After years of silence on the topic of localising Ryū ga Gotoku Kenzan! and Ryū ga Gotoku Ishin!, Yakuza director Daisuke Sato has finally broached the topic in an interview with a German gaming site.

"Personally, I would like for [Kenzan and Ishin] to be localized and enjoyed by our Western fans," Sato said. "We were prioritizing regaining our ground with the series in the West from Yakuza 0, so time just flew by without an ideal time to release these games. In my opinion, the action is one of the best in the series, so I’d like to localize them if we get the chance."

The main complication, Sato explains, is that the games are pretty old at this point. "The game is also close to 7 years old, so we may need to put in additional work to remake it instead of a simple port, so the decision is a bit more complicated," Sato explained.
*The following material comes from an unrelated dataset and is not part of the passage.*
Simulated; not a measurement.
{"material": "Im-3m Ta(111) on P6₃22 BaAl₂O₄(0001)", "family": "metals on semiconductors and insulators", "design": {"substrate": "BaAl2O4", "film": "Ta", "fit": 1}, "method": "One abrupt interface between two stoichiometric slabs in vacuum, at 0 K, with the film strained to the substrate. Indices are on the axes of each space group's standard setting. Each crystal was relaxed beforehand in r²SCAN+rVV10 in VASP. The learned potential PET-MAD ranked its faces and endings, and with D3 chose the arrangement, and but for magnetic metals and some other magnets set the film's thinning and inner displacements and each slab's far face, which DFT holds as they are. r²SCAN+rVV10 in our DFT code (PAW, 480 eV, dipole correction) relaxed up to 6 Å on each side of the interface, and the same atoms of each slab alone, for up to three pairs of endings. The values are those of the pair with the highest work of separation less the cost of its two cuts, which is the potential's less what the bare slabs gain in DFT. Band edges are those of the unstrained bulk crystals in HSE06, plus any spin–orbit shift from r²SCAN in VASP, lined up by the atoms' potentials in each slab's middle, and followed to the interface along any field there.", "check_against_measurements": {"summary": "The barriers were compared with published measurements on 249 pairs, whatever face was measured and with a pair's two barriers related by its measured gap, and were 0.45 eV off for electrons and 0.53 for holes (root mean square), with the largest misses on wide gaps. Their differences between two substrates under one metal beat predicting none, though for electrons only narrowly without the gaps of over 5 eV, but those between two metals on one substrate didn't: they were 0.44 eV off against 0.38, though 70% of those measured at 0.2 eV or more had the right sign. The works were compared with those of 62 pairs, mostly from liquid drops on ceramics or glass and then raised by 28% (the median by which the solid metals' calculated surface energies exceed their liquids' measured surface tensions), and were 0.76 J/m² too high on average, most of all on nitrides, SiC and diamond, and their differences were worse than predicting none (1.04 against 0.54 J/m²). The dipole is unchecked. Where two metals' barriers were calculated to differ by 0.65 eV or more, the measured difference was typically a third of that, so a ranking of metals is the calculation's, and may not hold in real contacts. The 25 electron barriers that were calculated at 0.6 eV or less, with 1.5 eV or more for holes, were 0.5 eV too low on average. About a fifth of the library was added after this comparison: most of its magnets, ordered alloys and semimetals, every crystal of over 24 atoms, and those with Pr, Nd or a noble gas. Eleven electron barriers with those metals, seven of them Cr's, were then 0.77 eV off, or 0.43 without Cr on BN, which was 2.2 eV too low. Three more were stopped unfinished.", "properties": {"electron barrier": {"bar": "missed, with an error in a change of substrate of 0.63 eV, against a bar of 0.40 and 1.31 for predicting no change", "least_change_taken_as_resolved": "0.65 eV"}, "hole barrier": {"bar": "missed, with an error in a change of substrate of 0.80 eV, against a bar of 0.40 and 1.71 for predicting no change", "least_change_taken_as_resolved": "0.8 eV"}}, "failed": {"a barrier's change between two metals on one substrate": "an error of 0.44 eV, against a bar of 0.40 and 0.38 for predicting no change", "work of separation": "an error in a change of 1.04 J/m², against a bar of 0.45 and 0.54 for predicting no change"}}, "known_limit": "Against measurements of liquid metals on crystals with a gap, this method's works of separation did worse than predicting no change. They are those of ideal, clean faces, and can be many times the measured ones, above all on diamond, SiC and nitrides.", "warnings": ["Nothing tests how far the two crystals would react in time, or whether this interface could be grown. Other faces, endings or oxygen contents can give very different values."], "substrate": {"formula": "BaAl2O4", "space_group": "P6_322", "lattice_lengths_A": [5.183, 5.183, 8.867], "face": "(0001)", "cells_in_the_ending": 1, "outer_planes_before_relaxing": "Al, O₃ at 0.5 Å, Al at 1.0 Å, BaO at 2.7 Å", "on_the_relaxed_bare_face": "each element's outermost atom lies at a depth of 0.0 Å for Al, 0.2 Å for O and 2.4 Å for Ba", "hse06_gap_eV": 5.63, "r2scan_rvv10_gap_without_spin_orbit_coupling_eV": 4.43, "spin_orbit_coupling_included": true, "bare_ionisation_energy_eV": 7.17, "bare_electron_affinity_eV": 1.54}, "film": {"formula": "Ta", "space_group": "Im-3m", "lattice_lengths_A": [3.294, 3.294, 3.294], "face": "(111)", "cells_in_the_ending": 1, "outer_planes_before_relaxing": "Ta, Ta at 1.0 Å, Ta at 1.9 Å, Ta at 2.9 Å", "note": "The lattice lengths are the unstrained crystal's, and the bare levels the strained film's.", "bare_work_function_eV": 3.76}, "fit": "4 cells of Ta(111) on 3 of BaAl₂O₄(0001), with [01-1] along [1-100], in 69.8 Å² and 157 atoms; the film is strained by −3.6% and −3.6% in the plane and +3.8% along its normal", "values": {"electron_barrier_eV": 1.61, "hole_barrier_eV": 4.02, "work_of_separation_J_per_m2": 2.17, "shortest_distance_across_A": 2.05, "interface_dipole_eV": 0.61}, "standard_errors": {}, "definitions": {"electron_barrier_eV": "The substrate's conduction edge less the Fermi level.", "hole_barrier_eV": "The Fermi level less the substrate's valence edge.", "work_of_separation_J_per_m2": "The energy to part the interface into two relaxed slabs, with the film still strained.", "shortest_distance_across_A": "The shortest distance between an atom of the substrate and one of the film.", "interface_dipole_eV": "How far joining raises the film's levels against the substrate's, from where a common vacuum level puts them."}, "search": ["the learned potential PET-MAD, with D3's dispersion, relaxed 32 placings of 2 pairs of endings, and has a work of separation of 2.29 J/m² for this one", "BaAl₂O₄ ends, before relaxing and in one cell of its face, in Al, O₃ at 0.5 Å, Al at 1.0 Å, BaO at 2.7 Å"], "other_endings": ["in the same DFT with BaAl₂O₄ ending in BaO, Al at 1.7 Å, O₃ at 2.2 Å, Al at 2.7 Å, which ranks 0.47 J/m² behind: electron barrier 0.67 eV, hole barrier 4.96 eV, dipole +2.74 eV and work of separation 1.69 J/m², with a bare ionisation energy of 5.99 eV for BaAl₂O₄ and Ta–O nearest across (its joined cell's furthest atom, of Ta, moved 0.62 Å)"], "bonding": "shortest distance across 2.05 Å (Ta–O, the film's atom first); contacts within 1.17 times their covalent radii and 0.7 Å of both atoms' shortest: Ta–O 8.6 per nm² at 2.05–2.42 Å, Ta–Al 12.9 per nm² at 2.73–3.02 Å", "structure": {"cell_A": [[0.0, 8.978, 0.0], [-7.775, -4.489, 0.0], [0.0, 0.0, 48.0]], "symbols": "Ba O Al O O O Al Ba O Al O O O Al Ba O Al O O O Al Ba O Al O O O Al Ba O Al O O O Al Ba O Al O O O Al Ba O Al O O O Al Ba O Al O O O Al Ba O Al O O O Al Ba O Al O O O Al Ba O Al O O O Al Ba O Al O O O Al Ba O Al O O O Al Ba O Al O O O Al Ba O Al O O O Al Ta Ta Ta Ta Ta Ta Ta Ta Ta Ta Ta Ta Ta Ta Ta Ta Ta Ta Ta Ta Ta Ta Ta Ta Ta Ta Ta Ta Ta Ta Ta Ta Ta Ta Ta Ta Ta Ta Ta Ta Ta Ta Ta Ta Ta Ta Ta Ta Ta Ta Ta Ta", "substrate_atoms": 105, "positions_from_the_learned_potential_A": [[-5.19, -0.0, 7.33], [-2.58, 1.5, 7.07], [-2.59, 1.5, 8.8], [-6.87, 2.91, 9.38], [-4.27, 1.58, 9.38], [-4.42, 4.5, 9.39], [-5.18, 2.99, 9.86], [-5.18, 0.0, 11.6], [-5.18, 2.99, 11.6], [-5.18, 2.99, 13.34], [-5.95, 4.49, 13.82], [-6.09, 1.58, 13.82], [-3.5, 2.91, 13.82], [-2.59, 1.5, 14.3], [-5.18, -0.0, 16.04], [-2.59, 1.5, 16.04], [-2.59, 1.5, 17.77], [-6.86, 2.91, 18.25], [-4.27, 1.58, 18.25], [-4.41, 4.49, 18.25], [-5.18, 2.99, 18.73], [-5.18, -0.0, 20.47], [-5.18, 2.99, 20.47], [-5.18, 2.99, 22.21], [-5.95, 4.49, 22.69], [-6.09, 1.58, 22.69], [-3.5, 2.91, 22.69], [-2.58, 1.48, 23.18], [-5.19, -0.0, 24.8], [-2.28, 1.34, 24.92], [-2.64, 1.5, 26.61], [-6.72, 2.6, 27.55], [-4.34, 1.83, 26.5], [-4.32, 4.57, 27.19], [-4.9, 2.97, 27.65], [-0.0, -0.0, 7.33], [-5.18, 5.98, 7.07], [-5.18, -2.99, 8.8], [-1.69, 2.91, 9.38], [-6.86, -2.91, 9.38], [-7.01, 0.01, 9.39], [-0.0, 2.99, 9.86], [-0.0, 0.0, 11.6], [-7.77, -1.5, 11.6], [-7.78, -1.5, 13.34], [-0.77, 4.49, 13.82], [-0.91, 1.58, 13.82], [-6.09, -1.58, 13.82], [-5.18, -2.99, 14.3], [0.0, 0.0, 16.04], [-5.18, -2.99, 16.04], [-5.18, -2.99, 17.77], [-1.68, 2.91, 18.25], [-6.86, -2.91, 18.25], [-7.01, -0.0, 18.25], [-7.78, -1.5, 18.73], [0.0, 0.0, 20.47], [-7.78, -1.5, 20.47], [-7.78, -1.5, 22.21], [-0.77, 4.49, 22.69], [-0.91, 1.58, 22.69], [-6.09, -1.58, 22.69], [-5.2, -3.0, 23.18], [-7.77, 4.49, 24.71], [-5.47, 5.8, 24.92], [-5.16, -2.95, 26.62], [-1.8, 2.95, 27.19], [-6.67, -2.63, 27.55], [-7.2, -0.18, 26.51], [-0.13, 3.24, 27.65], [-2.6, 4.49, 7.33], [-7.77, 1.5, 7.07], [-0.0, 5.99, 8.8], [-4.28, -1.58, 9.38], [-1.68, 6.07, 9.38], [-1.82, 0.01, 9.39], [-2.59, -1.5, 9.86], [-2.59, 4.49, 11.6], [-2.59, 7.48, 11.6], [-2.59, 7.48, 13.34], [-3.36, -0.0, 13.82], [-3.5, 6.07, 13.82], [-0.91, 7.4, 13.82], [-0.0, 5.99, 14.3], [-2.59, 4.49, 16.04], [-0.0, 5.99, 16.04], [-0.0, 5.99, 17.77], [-4.27, -1.58, 18.25], [-1.68, 6.07, 18.25], [-1.82, -0.0, 18.25], [-2.59, 7.48, 18.73], [-2.59, 4.49, 20.47], [-2.59, 7.48, 20.47], [-2.59, 7.48, 22.21], [-3.36, -0.0, 22.69], [-3.5, 6.07, 22.69], [-0.91, 7.4, 22.69], [-7.77, 1.52, 23.18], [-2.59, 4.49, 24.88], [-0.02, 6.33, 24.92], [-7.76, 1.46, 26.62], [-4.03, -1.65, 26.5], [-1.66, 5.95, 27.19], [-2.17, 0.03, 27.55], [-2.75, 7.25, 27.66], [-2.59, 0.01, 40.93], [-1.29, 2.25, 40.1], [-3.88, 2.25, 39.31], [-6.48, 2.25, 38.19], [-1.3, 2.25, 37.26], [-3.89, 2.25, 36.25], [-2.59, 0.01, 35.27], [-1.31, 2.26, 34.3], [-3.88, 2.28, 33.27], [-2.6, 0.01, 32.39], [-1.32, 2.26, 31.27], [-3.97, 2.33, 30.32], [-2.5, 0.18, 29.57], [-6.48, 2.25, 40.93], [-5.18, 4.5, 40.1], [-7.77, -4.48, 39.31], [-2.59, 0.01, 38.19], [-5.18, 4.5, 37.26], [-0.0, 0.01, 36.25], [-6.48, 2.25, 35.27], [-5.17, 4.5, 34.3], [-0.0, 0.01, 33.37], [-6.48, 2.24, 32.39], [-5.17, 4.51, 31.27], [-0.0, 0.0, 30.65], [-6.68, 2.25, 29.57], [-2.59, 4.5, 40.93], [-1.29, 6.74, 40.1], [-3.88, -2.23, 39.31], [-6.48, -2.23, 38.19], [-1.3, 6.74, 37.26], [-3.89, -2.24, 36.25], [-2.59, 4.5, 35.27], [-1.3, 6.72, 34.3], [-3.86, 6.72, 33.27], [-2.59, 4.49, 32.21], [-1.29, 6.71, 31.27], [-3.78, 6.76, 30.31], [-2.59, 4.49, 28.97], [-6.48, -2.24, 40.93], [-5.18, 0.01, 40.1], [-7.77, 0.01, 39.31], [-2.59, 4.5, 38.19], [-5.18, 0.01, 37.26], [-0.0, 4.5, 36.25], [-6.48, -2.24, 35.27], [-5.18, 0.01, 34.27], [-0.03, 4.48, 33.27], [-6.46, -2.23, 32.39], [-5.18, 0.0, 31.18], [-0.03, 4.39, 30.31], [-6.38, -2.41, 29.57]], "relaxed_positions_A": [[-5.19, -0.0, 7.33], [-2.58, 1.5, 7.07], [-2.59, 1.5, 8.8], [-6.87, 2.91, 9.38], [-4.27, 1.58, 9.38], [-4.42, 4.5, 9.39], [-5.18, 2.99, 9.86], [-5.18, 0.0, 11.6], [-5.18, 2.99, 11.6], [-5.18, 2.99, 13.34], [-5.95, 4.49, 13.82], [-6.09, 1.58, 13.82], [-3.5, 2.91, 13.82], [-2.59, 1.5, 14.3], [-5.18, 0.0, 16.04], [-2.59, 1.5, 16.04], [-2.59, 1.5, 17.77], [-6.86, 2.91, 18.25], [-4.27, 1.58, 18.25], [-4.41, 4.49, 18.25], [-5.18, 2.99, 18.73], [-5.18, 0.0, 20.47], [-5.18, 2.99, 20.47], [-5.18, 2.99, 22.21], [-5.95, 4.49, 22.69], [-6.09, 1.58, 22.69], [-3.5, 2.91, 22.69], [-2.57, 1.48, 23.19], [-5.18, 0.0, 24.83], [-2.28, 1.34, 24.92], [-2.65, 1.52, 26.61], [-6.74, 2.58, 27.55], [-4.34, 1.87, 26.47], [-4.3, 4.57, 27.18], [-4.9, 2.97, 27.69], [-0.0, -0.0, 7.33], [-5.18, 5.98, 7.07], [-5.18, -2.99, 8.8], [-1.69, 2.91, 9.38], [-6.86, -2.91, 9.38], [-7.01, 0.01, 9.39], [-0.0, 2.99, 9.86], [-0.0, 0.0, 11.6], [-7.77, -1.5, 11.6], [-7.78, -1.5, 13.34], [-0.77, 4.49, 13.82], [-0.91, 1.58, 13.82], [-6.09, -1.58, 13.82], [-5.18, -2.99, 14.3], [0.0, 0.0, 16.04], [-5.18, -2.99, 16.04], [-5.18, -2.99, 17.77], [-1.68, 2.91, 18.25], [-6.86, -2.91, 18.25], [-7.01, 0.0, 18.25], [-7.78, -1.5, 18.73], [0.0, 0.0, 20.47], [-7.78, -1.5, 20.47], [-7.78, -1.5, 22.21], [-0.77, 4.49, 22.69], [-0.91, 1.58, 22.69], [-6.09, -1.58, 22.69], [-5.2, -3.0, 23.19], [-7.78, 4.49, 24.76], [-5.47, 5.79, 24.92], [-5.13, -2.95, 26.61], [-1.8, 2.97, 27.18], [-6.63, -2.63, 27.55], [-7.22, -0.2, 26.47], [-0.12, 3.26, 27.69], [-2.6, 4.49, 7.33], [-7.77, 1.5, 7.07], [0.0, 5.99, 8.8], [-4.28, -1.58, 9.38], [-1.68, 6.07, 9.38], [-1.82, 0.01, 9.39], [-2.59, -1.5, 9.86], [-2.59, 4.49, 11.6], [-2.59, 7.48, 11.6], [-2.59, 7.48, 13.34], [-3.36, 0.0, 13.82], [-3.5, 6.07, 13.82], [-0.91, 7.4, 13.82], [0.0, 5.99, 14.3], [-2.59, 4.49, 16.04], [0.0, 5.99, 16.04], [0.0, 5.99, 17.77], [-4.27, -1.58, 18.25], [-1.68, 6.07, 18.25], [-1.82, 0.0, 18.25], [-2.59, 7.48, 18.73], [-2.59, 4.49, 20.47], [-2.59, 7.48, 20.47], [-2.59, 7.48, 22.21], [-3.36, 0.0, 22.69], [-3.5, 6.07, 22.69], [-0.91, 7.4, 22.69], [-7.77, 1.52, 23.19], [-2.59, 4.49, 24.91], [-0.03, 6.34, 24.92], [-7.77, 1.43, 26.61], [-3.99, -1.66, 26.47], [-1.68, 5.93, 27.18], [-2.17, 0.06, 27.55], [-2.76, 7.25, 27.7], [-2.6, -0.02, 40.99], [-1.3, 2.22, 40.16], [-3.9, 2.22, 39.37], [-6.49, 2.22, 38.25], [-1.31, 2.22, 37.32], [-3.9, 2.22, 36.31], [-2.61, -0.02, 35.33], [-1.33, 2.25, 34.33], [-3.92, 2.28, 33.33], [-2.62, 0.04, 32.38], [-1.32, 2.25, 31.3], [-3.98, 2.34, 30.32], [-2.52, 0.24, 29.57], [-6.49, 2.22, 40.99], [-5.19, 4.46, 40.16], [-7.78, -4.51, 39.37], [-2.61, -0.02, 38.25], [-5.2, 4.47, 37.32], [-0.01, -0.02, 36.31], [-6.49, 2.22, 35.33], [-5.17, 4.5, 34.33], [-0.01, -0.01, 33.4], [-6.5, 2.18, 32.38], [-5.17, 4.51, 31.3], [0.01, 0.0, 30.63], [-6.71, 2.16, 29.57], [-2.6, 4.46, 40.99], [-1.3, 6.71, 40.16], [-3.9, -2.27, 39.37], [-6.49, -2.27, 38.25], [-1.31, 6.71, 37.32], [-3.9, -2.27, 36.31], [-2.61, 4.46, 35.33], [-1.28, 6.71, 34.33], [-3.84, 6.71, 33.34], [-2.59, 4.48, 32.25], [-1.28, 6.72, 31.29], [-3.75, 6.75, 30.34], [-2.59, 4.49, 28.89], [-6.49, -2.27, 40.99], [-5.19, -0.02, 40.16], [-7.78, -0.02, 39.37], [-2.61, 4.47, 38.25], [-5.2, -0.02, 37.32], [-0.01, 4.47, 36.31], [-6.49, -2.27, 35.33], [-5.18, -0.0, 34.27], [-0.03, 4.42, 33.34], [-6.42, -2.24, 32.39], [-5.18, 0.0, 31.19], [-0.05, 4.35, 30.34], [-6.29, -2.4, 29.57]], "largest_force_eV_per_A": 0.053}, "run_times": ["structure search with the learned potential PET-MAD and D3 (157 atoms): 367 s on 16 vCPUs (AMD EPYC).", "r²SCAN+rVV10 potentials and edges of a bulk crystal in our DFT code (14 atoms): 6 s on 16 vCPUs (AMD EPYC).", "HSE06 band edges of a bulk crystal in our DFT code (14 atoms): 11 s on 16 vCPUs (AMD EPYC).", "r²SCAN+rVV10 relaxation of a slab in our DFT code, 5 runs (52 to 157 atoms): 56 to 482 s each on 16 vCPUs (Intel Xeon).", "r²SCAN+rVV10 single point of a slab in our DFT code, 5 runs (52 to 157 atoms): 35 to 389 s each on 16 vCPUs (AMD EPYC, Intel Xeon)."]}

Kenzan was released in 2008 for the PS3, directly after the recently remade Yakuza 2, while Ishin was released in 2014 for both PS3 and PS4.

Considering Sega has had good luck with the recent Kiwami remakes of Yakuza 1 and 2, it's not out of the question that the spin-offs may receive the same treatment. Players holding out for a localization of the Kurohyō: Ryū ga Gotoku Shinshō series that was originally released on PSP may be out of luck, however, with Sato explaining that these games would require a full remake, and thus would be "especially challenging."

The series' most recent release, Yakuza: Like A Dragon, was a hit with Western audiences, with GameSpot's Michael Higham scoring the game 9/10 for its "wild RPG combat, absurd humor, and dramatic storytelling."